### WORK REQUIRED
Reproduce, exactly, the lines of the material below from the line containing "## magnesium mercury" through the line containing "## IF3 (space group P-1)", with both end lines included and nothing else.

### RECORDED DATA

------------------------

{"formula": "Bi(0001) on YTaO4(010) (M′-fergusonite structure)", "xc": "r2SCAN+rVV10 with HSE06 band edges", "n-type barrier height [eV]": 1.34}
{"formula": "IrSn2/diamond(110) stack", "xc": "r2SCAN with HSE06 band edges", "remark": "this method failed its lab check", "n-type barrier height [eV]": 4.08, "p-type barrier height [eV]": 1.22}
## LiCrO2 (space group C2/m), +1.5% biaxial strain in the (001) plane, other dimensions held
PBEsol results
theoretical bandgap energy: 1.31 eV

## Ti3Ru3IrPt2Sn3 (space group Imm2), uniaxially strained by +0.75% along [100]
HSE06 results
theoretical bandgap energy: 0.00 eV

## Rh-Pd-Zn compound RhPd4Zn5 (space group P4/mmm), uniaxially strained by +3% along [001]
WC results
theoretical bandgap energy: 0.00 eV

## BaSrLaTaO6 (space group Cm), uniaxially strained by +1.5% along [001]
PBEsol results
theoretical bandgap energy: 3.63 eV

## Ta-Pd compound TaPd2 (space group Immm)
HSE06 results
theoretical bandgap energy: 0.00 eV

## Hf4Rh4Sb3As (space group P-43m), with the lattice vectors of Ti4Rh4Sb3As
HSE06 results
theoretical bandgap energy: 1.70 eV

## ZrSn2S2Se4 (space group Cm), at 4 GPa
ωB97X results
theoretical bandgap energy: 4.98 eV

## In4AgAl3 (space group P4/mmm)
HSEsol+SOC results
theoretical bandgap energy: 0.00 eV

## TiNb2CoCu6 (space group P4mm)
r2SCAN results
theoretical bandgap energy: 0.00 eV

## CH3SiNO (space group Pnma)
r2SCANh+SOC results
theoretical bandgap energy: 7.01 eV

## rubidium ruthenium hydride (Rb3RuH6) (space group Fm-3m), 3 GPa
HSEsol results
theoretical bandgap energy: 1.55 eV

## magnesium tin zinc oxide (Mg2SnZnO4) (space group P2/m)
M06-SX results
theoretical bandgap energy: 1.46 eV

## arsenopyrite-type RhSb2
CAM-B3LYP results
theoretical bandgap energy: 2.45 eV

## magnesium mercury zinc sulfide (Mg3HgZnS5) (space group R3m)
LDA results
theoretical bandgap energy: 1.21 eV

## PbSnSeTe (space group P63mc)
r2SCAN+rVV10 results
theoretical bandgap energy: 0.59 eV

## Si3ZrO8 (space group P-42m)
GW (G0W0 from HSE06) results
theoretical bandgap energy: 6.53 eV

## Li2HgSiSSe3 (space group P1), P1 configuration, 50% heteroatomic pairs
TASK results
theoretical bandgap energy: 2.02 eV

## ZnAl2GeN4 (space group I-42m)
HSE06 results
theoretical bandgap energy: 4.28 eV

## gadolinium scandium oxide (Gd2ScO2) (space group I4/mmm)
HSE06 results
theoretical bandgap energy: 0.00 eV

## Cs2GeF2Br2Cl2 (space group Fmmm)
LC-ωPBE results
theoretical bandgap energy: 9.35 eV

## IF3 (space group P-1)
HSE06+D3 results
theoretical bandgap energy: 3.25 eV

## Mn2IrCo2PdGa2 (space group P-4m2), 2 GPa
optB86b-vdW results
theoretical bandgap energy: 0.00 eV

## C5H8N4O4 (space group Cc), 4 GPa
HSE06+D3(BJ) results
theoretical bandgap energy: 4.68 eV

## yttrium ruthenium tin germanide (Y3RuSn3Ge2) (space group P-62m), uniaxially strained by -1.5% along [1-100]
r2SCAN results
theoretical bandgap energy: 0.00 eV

------------------------

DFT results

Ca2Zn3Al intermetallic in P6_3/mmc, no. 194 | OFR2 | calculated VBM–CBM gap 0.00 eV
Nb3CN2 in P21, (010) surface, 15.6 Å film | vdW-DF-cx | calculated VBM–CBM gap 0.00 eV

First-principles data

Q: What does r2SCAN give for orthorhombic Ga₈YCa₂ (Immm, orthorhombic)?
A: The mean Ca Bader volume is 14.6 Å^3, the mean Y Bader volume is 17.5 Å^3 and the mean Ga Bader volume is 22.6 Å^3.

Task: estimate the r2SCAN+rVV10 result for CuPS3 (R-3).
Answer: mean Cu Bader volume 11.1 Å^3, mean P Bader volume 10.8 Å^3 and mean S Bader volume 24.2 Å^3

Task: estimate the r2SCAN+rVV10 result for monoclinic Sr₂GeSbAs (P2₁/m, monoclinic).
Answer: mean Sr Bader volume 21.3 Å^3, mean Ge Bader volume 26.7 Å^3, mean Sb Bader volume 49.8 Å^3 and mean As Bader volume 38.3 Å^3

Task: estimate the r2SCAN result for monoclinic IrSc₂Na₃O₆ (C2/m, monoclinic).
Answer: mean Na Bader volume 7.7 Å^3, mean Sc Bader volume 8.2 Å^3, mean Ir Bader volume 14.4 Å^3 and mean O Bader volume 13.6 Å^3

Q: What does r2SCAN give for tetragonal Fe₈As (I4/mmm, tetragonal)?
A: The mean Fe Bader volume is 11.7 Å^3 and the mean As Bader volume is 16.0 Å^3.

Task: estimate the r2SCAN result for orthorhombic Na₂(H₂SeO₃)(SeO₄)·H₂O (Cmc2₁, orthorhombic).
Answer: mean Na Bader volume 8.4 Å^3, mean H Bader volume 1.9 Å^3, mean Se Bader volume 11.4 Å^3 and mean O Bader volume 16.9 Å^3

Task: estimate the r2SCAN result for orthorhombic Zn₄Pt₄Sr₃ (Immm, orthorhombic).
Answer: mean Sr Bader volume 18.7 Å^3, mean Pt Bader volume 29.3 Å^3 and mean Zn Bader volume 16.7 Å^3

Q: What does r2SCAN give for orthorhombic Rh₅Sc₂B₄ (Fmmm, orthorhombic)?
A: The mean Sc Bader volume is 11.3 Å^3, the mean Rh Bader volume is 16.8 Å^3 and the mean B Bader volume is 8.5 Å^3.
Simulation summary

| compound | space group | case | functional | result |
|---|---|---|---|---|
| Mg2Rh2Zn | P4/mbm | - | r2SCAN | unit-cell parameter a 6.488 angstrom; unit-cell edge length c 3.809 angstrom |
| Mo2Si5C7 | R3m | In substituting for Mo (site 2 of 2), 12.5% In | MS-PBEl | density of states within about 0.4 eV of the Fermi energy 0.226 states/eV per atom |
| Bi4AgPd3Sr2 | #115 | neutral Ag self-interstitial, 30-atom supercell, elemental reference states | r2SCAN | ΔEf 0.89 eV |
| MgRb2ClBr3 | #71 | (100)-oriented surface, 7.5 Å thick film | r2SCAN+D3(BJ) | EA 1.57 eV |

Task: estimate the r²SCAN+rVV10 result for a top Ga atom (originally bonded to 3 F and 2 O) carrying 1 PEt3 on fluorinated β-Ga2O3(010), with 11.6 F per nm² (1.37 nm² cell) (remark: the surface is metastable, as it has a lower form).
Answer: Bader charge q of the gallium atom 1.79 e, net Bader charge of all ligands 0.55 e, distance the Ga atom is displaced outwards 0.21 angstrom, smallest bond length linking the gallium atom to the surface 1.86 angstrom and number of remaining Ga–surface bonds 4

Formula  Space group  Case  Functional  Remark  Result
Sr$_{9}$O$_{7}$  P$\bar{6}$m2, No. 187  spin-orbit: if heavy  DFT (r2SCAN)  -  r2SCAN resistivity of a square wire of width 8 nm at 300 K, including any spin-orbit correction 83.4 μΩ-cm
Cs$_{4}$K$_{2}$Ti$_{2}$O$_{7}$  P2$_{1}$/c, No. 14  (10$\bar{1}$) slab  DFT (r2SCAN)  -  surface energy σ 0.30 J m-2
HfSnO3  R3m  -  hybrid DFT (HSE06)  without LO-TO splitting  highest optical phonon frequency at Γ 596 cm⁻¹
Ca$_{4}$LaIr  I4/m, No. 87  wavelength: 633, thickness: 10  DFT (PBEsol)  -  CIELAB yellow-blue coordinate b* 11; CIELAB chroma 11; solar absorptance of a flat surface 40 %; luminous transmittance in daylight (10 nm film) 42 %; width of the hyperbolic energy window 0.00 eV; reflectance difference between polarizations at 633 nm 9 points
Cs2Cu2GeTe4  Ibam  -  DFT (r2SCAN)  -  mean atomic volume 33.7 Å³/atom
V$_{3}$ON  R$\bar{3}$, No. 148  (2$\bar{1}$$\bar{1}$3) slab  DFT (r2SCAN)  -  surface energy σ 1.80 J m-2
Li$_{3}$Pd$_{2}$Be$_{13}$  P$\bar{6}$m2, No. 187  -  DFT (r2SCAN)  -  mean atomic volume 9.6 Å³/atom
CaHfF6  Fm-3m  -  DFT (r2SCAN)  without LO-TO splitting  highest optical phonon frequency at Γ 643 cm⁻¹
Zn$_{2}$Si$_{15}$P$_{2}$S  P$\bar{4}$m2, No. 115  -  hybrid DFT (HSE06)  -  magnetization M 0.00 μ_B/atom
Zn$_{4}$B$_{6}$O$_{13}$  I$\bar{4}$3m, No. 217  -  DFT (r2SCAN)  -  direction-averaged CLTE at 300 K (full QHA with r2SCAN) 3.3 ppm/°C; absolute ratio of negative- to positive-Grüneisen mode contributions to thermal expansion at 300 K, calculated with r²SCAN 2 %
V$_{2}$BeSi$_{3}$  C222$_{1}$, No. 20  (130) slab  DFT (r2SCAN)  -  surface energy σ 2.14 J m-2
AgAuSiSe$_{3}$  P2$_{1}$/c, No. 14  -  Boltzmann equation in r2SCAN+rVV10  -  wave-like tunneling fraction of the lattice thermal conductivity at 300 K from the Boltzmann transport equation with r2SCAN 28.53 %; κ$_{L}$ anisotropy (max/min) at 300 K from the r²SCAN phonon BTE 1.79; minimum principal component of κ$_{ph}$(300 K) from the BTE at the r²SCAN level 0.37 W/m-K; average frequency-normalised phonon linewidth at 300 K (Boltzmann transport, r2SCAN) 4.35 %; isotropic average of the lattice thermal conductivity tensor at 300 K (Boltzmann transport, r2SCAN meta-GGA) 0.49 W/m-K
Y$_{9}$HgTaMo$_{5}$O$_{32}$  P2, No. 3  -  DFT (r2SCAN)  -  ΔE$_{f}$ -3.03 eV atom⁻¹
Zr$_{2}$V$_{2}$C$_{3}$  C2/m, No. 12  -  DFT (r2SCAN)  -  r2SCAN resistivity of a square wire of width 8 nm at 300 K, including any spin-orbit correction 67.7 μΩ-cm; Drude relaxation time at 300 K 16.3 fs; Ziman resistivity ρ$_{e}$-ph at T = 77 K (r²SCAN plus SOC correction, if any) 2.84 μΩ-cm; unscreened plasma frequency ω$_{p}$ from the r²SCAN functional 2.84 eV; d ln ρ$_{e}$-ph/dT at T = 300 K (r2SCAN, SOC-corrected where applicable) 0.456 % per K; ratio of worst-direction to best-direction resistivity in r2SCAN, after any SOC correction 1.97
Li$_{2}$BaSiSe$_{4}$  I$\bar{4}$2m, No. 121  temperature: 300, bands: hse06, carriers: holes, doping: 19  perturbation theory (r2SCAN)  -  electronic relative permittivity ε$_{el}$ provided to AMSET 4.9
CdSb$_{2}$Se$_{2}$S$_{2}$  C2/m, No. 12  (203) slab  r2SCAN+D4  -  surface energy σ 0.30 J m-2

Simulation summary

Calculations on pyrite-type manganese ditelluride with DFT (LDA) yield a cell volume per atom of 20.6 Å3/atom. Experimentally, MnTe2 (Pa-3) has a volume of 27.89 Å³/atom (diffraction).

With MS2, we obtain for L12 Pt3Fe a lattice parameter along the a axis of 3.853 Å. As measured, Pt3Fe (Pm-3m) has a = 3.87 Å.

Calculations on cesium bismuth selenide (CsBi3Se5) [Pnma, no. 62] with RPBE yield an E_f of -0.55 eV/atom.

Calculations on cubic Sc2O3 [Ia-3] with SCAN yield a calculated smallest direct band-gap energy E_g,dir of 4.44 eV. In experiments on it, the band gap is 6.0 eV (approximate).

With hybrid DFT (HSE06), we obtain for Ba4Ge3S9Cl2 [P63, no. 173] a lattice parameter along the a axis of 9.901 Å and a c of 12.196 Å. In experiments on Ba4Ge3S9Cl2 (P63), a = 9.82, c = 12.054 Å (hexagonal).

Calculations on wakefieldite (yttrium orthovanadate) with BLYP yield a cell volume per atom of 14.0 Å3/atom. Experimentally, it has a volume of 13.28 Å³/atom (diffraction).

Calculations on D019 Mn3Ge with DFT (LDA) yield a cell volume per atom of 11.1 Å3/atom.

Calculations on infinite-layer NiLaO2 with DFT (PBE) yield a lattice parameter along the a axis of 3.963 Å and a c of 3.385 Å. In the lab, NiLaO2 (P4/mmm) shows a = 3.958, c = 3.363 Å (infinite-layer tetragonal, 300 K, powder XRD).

------------------------

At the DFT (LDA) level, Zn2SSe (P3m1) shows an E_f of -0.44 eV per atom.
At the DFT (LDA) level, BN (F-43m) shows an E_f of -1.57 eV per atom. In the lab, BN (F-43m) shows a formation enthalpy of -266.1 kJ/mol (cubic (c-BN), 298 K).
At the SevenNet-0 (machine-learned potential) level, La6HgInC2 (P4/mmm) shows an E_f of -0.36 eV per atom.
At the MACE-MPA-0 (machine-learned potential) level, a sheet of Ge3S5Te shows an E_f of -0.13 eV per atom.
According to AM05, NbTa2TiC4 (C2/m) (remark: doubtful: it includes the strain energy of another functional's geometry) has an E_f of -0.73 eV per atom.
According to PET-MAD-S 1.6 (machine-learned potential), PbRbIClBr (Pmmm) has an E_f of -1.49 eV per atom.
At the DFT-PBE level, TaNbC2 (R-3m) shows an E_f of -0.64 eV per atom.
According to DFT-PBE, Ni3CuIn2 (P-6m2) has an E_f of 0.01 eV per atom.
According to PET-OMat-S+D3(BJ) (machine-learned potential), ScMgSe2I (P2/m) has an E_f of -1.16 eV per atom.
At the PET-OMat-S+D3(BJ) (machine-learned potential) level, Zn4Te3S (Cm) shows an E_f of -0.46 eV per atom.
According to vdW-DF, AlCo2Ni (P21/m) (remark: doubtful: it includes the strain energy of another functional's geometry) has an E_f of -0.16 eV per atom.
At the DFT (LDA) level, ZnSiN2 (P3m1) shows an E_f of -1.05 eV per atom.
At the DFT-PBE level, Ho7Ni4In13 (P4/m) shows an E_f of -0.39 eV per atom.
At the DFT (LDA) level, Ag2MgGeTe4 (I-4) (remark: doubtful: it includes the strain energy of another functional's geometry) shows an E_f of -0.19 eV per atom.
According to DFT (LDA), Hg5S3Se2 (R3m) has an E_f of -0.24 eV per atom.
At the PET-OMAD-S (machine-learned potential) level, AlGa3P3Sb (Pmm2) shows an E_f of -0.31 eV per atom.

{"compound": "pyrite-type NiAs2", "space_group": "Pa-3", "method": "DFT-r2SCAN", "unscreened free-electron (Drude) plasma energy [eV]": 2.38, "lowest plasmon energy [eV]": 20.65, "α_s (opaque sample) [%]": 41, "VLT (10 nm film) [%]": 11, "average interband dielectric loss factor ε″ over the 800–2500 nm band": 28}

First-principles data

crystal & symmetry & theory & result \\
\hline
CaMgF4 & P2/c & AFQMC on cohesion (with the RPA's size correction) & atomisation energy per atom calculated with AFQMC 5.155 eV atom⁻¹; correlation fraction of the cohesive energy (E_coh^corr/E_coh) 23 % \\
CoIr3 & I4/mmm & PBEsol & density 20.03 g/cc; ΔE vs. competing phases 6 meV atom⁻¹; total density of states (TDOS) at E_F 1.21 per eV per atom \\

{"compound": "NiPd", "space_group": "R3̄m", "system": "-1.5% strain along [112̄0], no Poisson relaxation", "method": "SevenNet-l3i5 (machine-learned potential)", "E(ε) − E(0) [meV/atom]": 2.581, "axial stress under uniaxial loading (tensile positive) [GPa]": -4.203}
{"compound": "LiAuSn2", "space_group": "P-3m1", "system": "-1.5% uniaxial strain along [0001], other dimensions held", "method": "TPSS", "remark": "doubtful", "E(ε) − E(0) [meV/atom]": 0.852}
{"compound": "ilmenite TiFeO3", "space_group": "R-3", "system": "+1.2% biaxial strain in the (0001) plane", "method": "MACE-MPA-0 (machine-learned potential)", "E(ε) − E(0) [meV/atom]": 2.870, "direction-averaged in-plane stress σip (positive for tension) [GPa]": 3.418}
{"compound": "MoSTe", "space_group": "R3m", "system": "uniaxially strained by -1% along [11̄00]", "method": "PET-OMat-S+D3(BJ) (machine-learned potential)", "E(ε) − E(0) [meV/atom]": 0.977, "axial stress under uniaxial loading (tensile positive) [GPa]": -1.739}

------------------------

### TASK SOLUTION
## magnesium mercury zinc sulfide (Mg3HgZnS5) (space group R3m)
LDA results
theoretical bandgap energy: 1.21 eV

## PbSnSeTe (space group P63mc)
r2SCAN+rVV10 results
theoretical bandgap energy: 0.59 eV

## Si3ZrO8 (space group P-42m)
GW (G0W0 from HSE06) results
theoretical bandgap energy: 6.53 eV

## Li2HgSiSSe3 (space group P1), P1 configuration, 50% heteroatomic pairs
TASK results
theoretical bandgap energy: 2.02 eV

## ZnAl2GeN4 (space group I-42m)
HSE06 results
theoretical bandgap energy: 4.28 eV

## gadolinium scandium oxide (Gd2ScO2) (space group I4/mmm)
HSE06 results
theoretical bandgap energy: 0.00 eV

## Cs2GeF2Br2Cl2 (space group Fmmm)
LC-ωPBE results
theoretical bandgap energy: 9.35 eV

## IF3 (space group P-1)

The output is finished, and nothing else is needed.